As word of his conquests filtered back to London, the outraged directors issued orders forbidding further expansion. Since these directives were transmitted by sailing ship around the Cape of Good Hope and took as long as four months to reach Government House, they tended to arrive in the afterglow of highly successful campaigns, and Wellesley felt safe in dismissing them as moot. With his brother Arthur — later created Duke of Wellington after commanding the armies that defeated Napoleon at Waterloo in 1815 — he plotted the subjugation of the Maratha Confederacy, a network of Hindu chiefs who had taken advantage of Mughal weakness to gain control of a wide swath of central India, from near Goa, on the Arabian Sea, to Delhi, on the Gangetic Plain. At the same time, in an end run around the Court of Directors, he dispatched another brother, Henry, to London to explain his policies and lobby Parliament for a free hand in pursuing them.
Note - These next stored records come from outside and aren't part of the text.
Relaxed structures: TaW2Mo8

Films of TaW2Mo8 with (110) faces were cut to different thicknesses. Each has the bulk's composition, and bare surfaces. Indices refer to the conventional cell of the ordered crystal (C2/m). The in-plane lattice was held at the bulk's, and all atoms relaxed.

The (110) surface of TaW2Mo8 (C2/m), 4.1 Å film, relaxed in r2SCAN:
11
Lattice="6.8967 -0.001 0 -3.2575 6.0808 0 0 0 16.7648" pbc="T T F"
Mo 1.525 5.706 6.808
Mo 0.414 0.656 7.064
W 2.916 1.605 7.386
Mo 5.474 2.5 7.692
Mo 1.08 3.478 8.099
Ta 3.639 4.431 8.382
Mo -0.698 5.384 8.665
Mo 5.062 0.281 9.073
W 0.724 1.176 9.379
Mo 3.225 2.126 9.7
Mo -1.143 3.157 9.957

The (110) surface of TaW2Mo8 (C2/m), 4.1 Å film, relaxed in PBEsol:
11
Lattice="6.8532 0 0 -3.236 6.0413 0 0 0 16.7648" pbc="T T F"
Mo 1.524 5.673 6.819
Mo 0.4 0.647 7.072
W 2.895 1.581 7.386
Mo 5.435 2.486 7.684
Mo 1.071 3.456 8.095
Ta 3.617 4.403 8.382
Mo -0.69 5.35 8.67
Mo 5.035 0.278 9.081
W 0.722 1.183 9.379
Mo 3.217 2.117 9.693
Mo -1.143 3.133 9.946

The (110) surface of TaW2Mo8 (C2/m), 12.4 Å film, relaxed in r2SCAN:
33
Lattice="6.8967 -0.001 0 -3.2575 6.0808 0 0 0 25.0386" pbc="T T F"
Mo 1.468 5.791 6.715
Mo 0.335 0.722 7.018
W 2.944 1.576 7.378
Mo 5.506 2.493 7.706
Mo 1.076 3.511 8.004
Ta 3.63 4.431 8.289
Mo -0.714 5.38 8.696
Mo 5.077 0.262 9.11
W 0.721 1.196 9.482
Mo 3.256 2.157 9.847
Mo -1.091 3.133 10.235
Mo 1.455 4.073 10.617
Mo 3.995 5.052 10.99
W -0.363 5.999 11.38
Mo 5.462 0.854 11.77
Mo 1.083 1.817 12.143
Ta 3.64 2.781 12.519
Mo -0.701 3.747 12.895
Mo 1.817 4.709 13.268
W -2.512 5.646 13.659
Mo 3.285 0.511 14.049
Mo 5.825 1.49 14.421
Mo 1.474 2.431 14.803
Mo 4.024 3.406 15.192
W -0.338 4.368 15.557
Mo 2.202 5.301 15.929
Mo 1.096 0.183 16.342
Ta 3.65 1.132 16.75
Mo -0.693 2.053 17.035
Mo 1.773 3.07 17.333
W 4.335 3.987 17.661
Mo 0.048 4.842 18.02
Mo 2.554 5.852 18.324

The (110) surface of TaW2Mo8 (C2/m), 12.4 Å film, relaxed in PBEsol:
33
Lattice="6.8532 0 0 -3.236 6.0413 0 0 0 25.0386" pbc="T T F"
Mo 1.461 5.753 6.756
Mo 0.328 0.715 7.055
W 2.923 1.562 7.404
Mo 5.47 2.478 7.734
Mo 1.071 3.488 8.026
Ta 3.612 4.399 8.313
Mo -0.711 5.343 8.716
Mo 5.045 0.259 9.138
W 0.717 1.193 9.507
Mo 3.237 2.146 9.867
Mo -1.082 3.113 10.252
Mo 1.445 4.048 10.632
Mo 3.97 5.019 11
W -0.36 5.959 11.386
Mo 5.428 0.85 11.775
Mo 1.077 1.807 12.147
Ta 3.617 2.764 12.519
Mo -0.696 3.721 12.891
Mo 1.806 4.678 13.264
W -2.495 5.61 13.653
Mo 3.264 0.51 14.039
Mo 5.789 1.481 14.407
Mo 1.463 2.415 14.786
Mo 3.997 3.382 15.172
W -0.336 4.335 15.531
Mo 2.189 5.269 15.901
Mo 1.092 0.185 16.322
Ta 3.622 1.13 16.725
Mo -0.69 2.04 17.012
Mo 1.765 3.05 17.304
W 4.311 3.966 17.635
Mo 0.053 4.814 17.983
Mo 2.537 5.817 18.283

For the first time at Westminster, the British presence in India was referred to as “the empire.” Among those who liked the sound of it was Prime Minister Pitt, who had come to power in the aftermath of the American War of Independence and saw an opportunity to offset the loss of the thirteen colonies. Lord Grenville, the foreign secretary, also voiced support for Wellesley. But the Court of Directors had friends in high places, too. One was the Prince of Wales, certain to be empowered sooner or later as prince regent, owing to the mental incapacity of his father, George III. He endorsed the Company’s position that Wellesley’s ambitions could not be realized without the astronomical expense of maintaining what would necessarily constitute the world’s largest standing army. Given Bonaparte’s seizure of power in France in November 1799, the future king located the more pressing need for military expenditure closer to home.
On paper, Henry Wellesley’s mission failed. As a matter of form, it was bound to — under the terms of the Company’s charter, the governor general answered to the Court of Directors, not Parliament. The directors dispatched to Calcutta what Richard Wellesley bitterly termed “a peremptory order to reduce the military strength of the empire.” Complaining that he had authorized the buildup of the Company’s army only “after consulting all the most experienced officers in India,” he threatened to resign.
Pure bluster. He had made an empire; he had no intention of letting it go. His Indian campaigns ultimately would annex more territory than all of Napoleon’s conquests in Europe. Wellesley was no merchant. He was an aristocrat, and money barely interested him at all. What he wanted was power — for himself and for Britain.
Acquiring and maintaining power over so many by so few required impressive shows of force. But Wellesley understood the need for effective civil administration as the everyday instrument of power’s exercise. As long as the British saw themselves primarily as traders, they had little vested interest in the functioning of law courts or the assessment and collection of taxes or the suppression of religious practices that created unrest in a multi-ethnic society. Once they made the transition to rulers, those things mattered. After deeming “mercantile knowledge” an unnecessary qualification for Company service, Wellesley outlined the enormity of the task ahead:
“To dispense justice to millions of people of various languages, manners, usages, and religions; to administer a vast and complicated system of revenue throughout districts equal in extent to some of the most considerable kingdoms in Europe; to maintain civil order in one of the most populous and litigious regions of the world; to discharge the functions of magistrates, judges, ambassadors, and governors of provinces; these are now the duties of the larger proportion of the civil servants of the Company.”